Primitive mantle-normalized (McDonough and Sun 1995) REE field for hypothetical melts in equilibrium with cpx (grey field) calculated using mineral/melt partition coefficients compiled for pMELTS software (Ghiorso et al. 2002; Smith and Asimow 2005). Also shown are Udachnaya kimberlite compositions (pink field; Kamenetsky et al. 2012) (a), Siberian trap basalts (blue field; (Hawkesworth and Gallaher 1993; Hawkesworth et al. 1995; Kamo et al. 2003; Lightfoot et al. 1990; Reichow et al. 2005) (a), Hawaiian ocean island basalts (fine dashed line; (Clague and Moore 2002; Feigenson et al. 2003; Fekiacova et al. 2007; Huang and Frey 2003; Kimura et al. 2006; Lipman et al. 2006; Morgan et al. 2007; Pearce et al. 1999; Ren et al. 2009; Sims et al. 1999; Van Der Zander et al. 2010; Wanless et al. 2006; Xu et al. 2005) (a), South African Tonalite-Trondhjemite-Granodiorite (TTG, orange field; Martin and Moyen 2002) (b) and South African sanukitoïdes (MME (micro-granular mafic enclaves), clear blue field; enderbite, dark purple field; mafic dykes, dark blue filed; Laurent et al. 2011) (b).

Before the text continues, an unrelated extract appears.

0.9289], ["O", 0.1856, 0.4353, 0.9035], ["O", 0.8826, 0.0671, 0.6099], ["O", 0.9962, 0.1761, 0.6714], ["O", 0.4222, 0.634, 0.7257], ["Ti", 0.2224, 0.7441, 0.6001], ["O", 0.5571, 0.0343, 0.6935], ["O", 0.0956, 0.4632, 0.5283], ["Ti", 0.4542, 0.4048, 0.8192], ["Ti", 0.1467, 0.0204, 0.8119], ["Ti", 0.0189, 0.4196, 0.9051], ["O", 0.2405, 0.0214, 0.5277], ["O", 0.625, 0.1387, 0.9761], ["O", 0.0874, 0.6382, 0.4802]]}, "definitions": "The barrier for holes is the channel's valence edge less the insulator's, and that for electrons is the insulator's conduction edge less the channel's. By our own rule, the glass's valence edge passes over one filled level for every 20 anions, which in oxides usually puts it 0.2 to 0.7 eV under the highest, and with nitrogen can put it further. Its conduction edge passes over up to as many empty levels that are spread over fewer than ten atoms.", "run_times": ["r²SCAN and HSE06 on the channel's crystal in our DFT code (8 atoms): 28 s on 16 vCPUs (AMD EPYC).", "melt, quench and vibrations of the glass with PET-MAD, 6 runs (107 atoms): 1,741 to 2,108 s each on 4 vCPUs (AMD EPYC).", "r²SCAN relaxation of the glass in our DFT code, 6 runs (107 atoms): 352 to 681 s each on 16 vCPUs (AMD EPYC, Intel Xeon).", "levels of the glass in our DFT code, once with HSE06 and twice with dielectric-dependent PBE0, 6 runs (107 atoms): 315 to 547 s each on 16 vCPUs (AMD EPYC, Intel Xeon).", "melt and quench of the insulator on the channel with PET-MAD, 10 runs (234 atoms): 534 to 1,505 s each on 16 vCPUs (AMD EPYC, Intel Xeon).", "r²SCAN relaxation of the stack in our DFT code, 10 runs (234 atoms): 220 to 837 s each on 16 vCPUs (AMD EPYC, Intel Xeon)."]}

Udachnaya kimberlite melts appear to be the best potential metasomatic agents to account for the cpx compositions

Some previous studies (Simon et al. 2003; Stachel and Harris 1997) linked kimberlite circulation in the lithospheric mantle to crystallization of phlogopite and cpx in peridotite xenoliths following the reaction: gar + opx + fluid → phlogopite + diopside (Boyd et al. 1997; Grégoire et al. 2002; van Achterbergh et al. 2001). The majority of garnet and spinel peridotites from Udachnaya in this and related studies (Doucet et al. 2012; Ionov et al. 2010) are mica-free. Phlogopite, when present, only occurs as a late-stage phase related to kimberlite veins (Online Resource 3). The common chemical homogeneity of minerals and local disequilibrium between cpx and garnet indicate that the kimberlite veins must have been emplaced shortly before kimberlite eruption that brought up the xenoliths to the surface.

Conclusions

  1. 1.

    Coarse and deformed garnet peridotites in this study span a PT range from 2.5 to 6.6 GPa and 720–1,320 °C. They range from near-pristine melting residues to Fe–Ti-enriched rocks. About ½ of coarse peridotites are similar in modal, major and trace element compositions to low-opx Udachnaya spinel harzburgites previously interpreted as melting residues. The protoliths of the garnet peridotites may have been formed by 30–38 % of anhydrous polybaric partial melting between 7 and 4 GPa and ≤1–3 GPa, that is, at similar or slightly lower melting degrees than the spinel harzburgites.

  2. 2.

    Garnets in many coarse and transitional Udachnaya xenoliths with ≤5 % of modal garnet, as well as in other cratonic peridotites, may be residual phases that survived partial melting.

  3. 3.

    The majority of Udachnaya garnet peridotites experienced modal metasomatism, which precipitated cpx and HREE-MREE-rich garnets and produced enrichments in Fe, Ti, Al and Ca. The metasomatism can be linked to a range of silicate- and carbonate-rich liquids. The latest event took place shortly before the kimberlite eruption and was related to localized deformation.